Bill Gates ... right and wrong on education

Bill Gates opened a two-day education summit and had this to say about US high schools:

"Our high schools were designed 50 years ago to meet the needs of another age," said Gates, whose philanthropic foundation has committed nearly a billion dollars to the challenge of improving high schools. "Until we design them to meet the needs of this century, we will keep limiting, even ruining, the lives of millions of Americans every year."
Now, there is a kernal of truth in what Gates is saying, and lord knows, he is not a stupid man. In addition, Gates does put his money where his mouth is:
The Bill & Melinda Gates Foundation has committed more than $2.3 billion to education since 1999. It has designated $733 million to a campaign for "smaller learning communities" to replace mass-enrollment high schools.
I, too, have written in many places that I believe much of the failure of public schools is that the larger and more impersonal they get, the higher the rate of kids slipping through the cracks. Anyone with kids in a public school with 2,000 or more students can easily recount tales of school administrators who run the gamut of merely to aggressively incompetent combined with a vicious defensive posture that is dismissive of parents and barely tolerant of the students. Gates promotes the ideal of schools with no more than 500 students apiece.

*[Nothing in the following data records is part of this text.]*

Simulation summary

added potassium atom in amorphous silicon oxycarbide with 9% C and no H, q = +1 e, averaged over the simulation cells
functional: r2SCAN
remark: the glass is a bond-switching model
Bader charge on the potassium (K) atom before migration: 0.93 e
initial-state total magnetic moment for migration: 0 μ_B
nearest-neighbor distance of K in the initial state of migration: 2.78 angstrom
E_strain of the glass (initial state of migration): 0.22 eV

potassium interstitial in amorphous SiBCN with 8% hydrogen, total cell charge +1, mean over cells of the lowest-energy site
functional: r2SCAN
remark: the glass is a bond-switching model; the guest binds to a flaw of the glass in some cells
q_Bader(K): 0.89 e
total magnetisation: 0 μ_B

potassium interstitial in amorphous Si4O5N2, q = +1 e, averaged over the simulation cells
functional: r2SCAN
remark: a learned potential made the glass
Bader net charge qB of K at the top of the migration barrier: 0.84 e
total spin moment at the transition state (TS) of the hop: 0 μ_B
nearest-neighbor distance of K at the transition state of migration: 2.35 angstrom
glass strain energy at the top of the migration barrier: 0.71 eV

potassium interstitial in amorphous SrTiO3, q = +1 e, averaged over the simulation cells
functional: r2SCAN
remark: a learned potential made the glass
Bader charge on the potassium (K) atom before migration: 0.82 e
initial-state total magnetic moment for migration: 0 μ_B
nearest-neighbor distance of K in the initial state of migration: 2.55 angstrom
E_strain of the glass (initial state of migration): 0.74 eV

potassium interstitial in amorphous Ta2N, optimized from starting points in the largest free-volume pockets, avg. over sites
functional: r2SCAN
remark: a learned potential made the glass
net Bader charge on K in the relaxed resting position: 0.57 e
volume enclosed by the zero-flux surfaces around K at its equilibrium site: 13.9 Å^3
local magnetic moment of K in the relaxed position: 0.0 μ_B
shortest interatomic distance from K after relaxation: 2.48 angstrom

one K atom on free-standing graphene with a six-atom hole (one ring) whose 6 rim atoms are replaced by N, where it lands
functional: r2SCAN+rVV10
q_Bader(K): 0.88 e
μ_K (Hirshfeld): 0.00 μ_B
total magnetisation: 0 μ_B
r_min(K–N): 2.84 angstrom

an extra K atom in amorphous AlN, charge +1, mean over cells' lowest sites
functional: r2SCAN
remark: a learned potential made the glass
q_Bader(K): 0.73 e
total magnetisation: 0 μ_B

one K atom on free-standing pristine monolayer 1T-PtSe2, where it lands
functional: r2SCAN+rVV10
q_Bader(K): 0.87 e
r_min(K–Se): 3.24 angstrom

single K atom on suspended single-layer 1T-HfSe2 with one V_Se in the top face, relaxed adsorption geometry, approach from above
functional: r2SCAN+rVV10
q_Bader(K): 0.87 e
μ_K (Hirshfeld): 0.09 μ_B
total magnetisation: 1 μ_B
r_min(K–Hf): 4.04 angstrom

one K atom on a free-standing 1H-MoSe2 monolayer with a top-bottom Se vacancy pair at the closest possible separation, where the adatom comes to rest
functional: r2SCAN+rVV10
q_Bader(K): 0.87 e
μ_K (Hirshfeld): 0.00 μ_B
total magnetisation: 1 μ_B
r_min(K–Se): 3.57 angstrom
r_min(K–Mo): 3.72 angstrom

one K atom on suspended single-layer h-BN with a 21.8° tilt GB made of 5-7 rings, N-N bonded, adatom site after deposition from below
functional: r2SCAN+rVV10
q_Bader(K): 0.17 e
μ_K (Hirshfeld): 0.76 μ_B
total magnetisation: 1 μ_B
r_min(K–N): 3.08 angstrom

single K atom on suspended single-layer 1T-HfS2 with one V_S in the top face, adatom site after deposition from below
functional: r2SCAN+rVV10
q_Bader(K): 0.90 e
μ_K (Hirshfeld): 0.00 μ_B
total magnetisation: 1 μ_B
r_min(K–S): 3.09 angstrom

However, there is something he actually misses in all his good ideas.

And that's the students:

he trumpeted the goal of preparing every high-school student for either two- or four-year college programs
Not every person is cut out for college. While we should, indeed, vigorously pursue some of the goals Gates promotes to rehab public schools ... smaller, more responsive, flexible, accessible ... there has to be a renewed realization that college is not for everyone. Why should Johnny be writing a research paper comparing the use of literary devices of 18th century British poets when he would rather be apprenticing to a master carpenter and dreaming of creating his own furniture line? Are we going to have import plumbers, landscape designers, mural painters, mosiac tile setters?

Does it make any sense at all to beat the college drum and ignore vocational training?

Posted by Darleen at February 27, 2005 02:37 PM

Comments

Why should Johnny be writing a research paper comparing the use of literary devices of 18th century British poets when he would rather be apprenticing to a master carpenter and dreaming of creating his own furniture line?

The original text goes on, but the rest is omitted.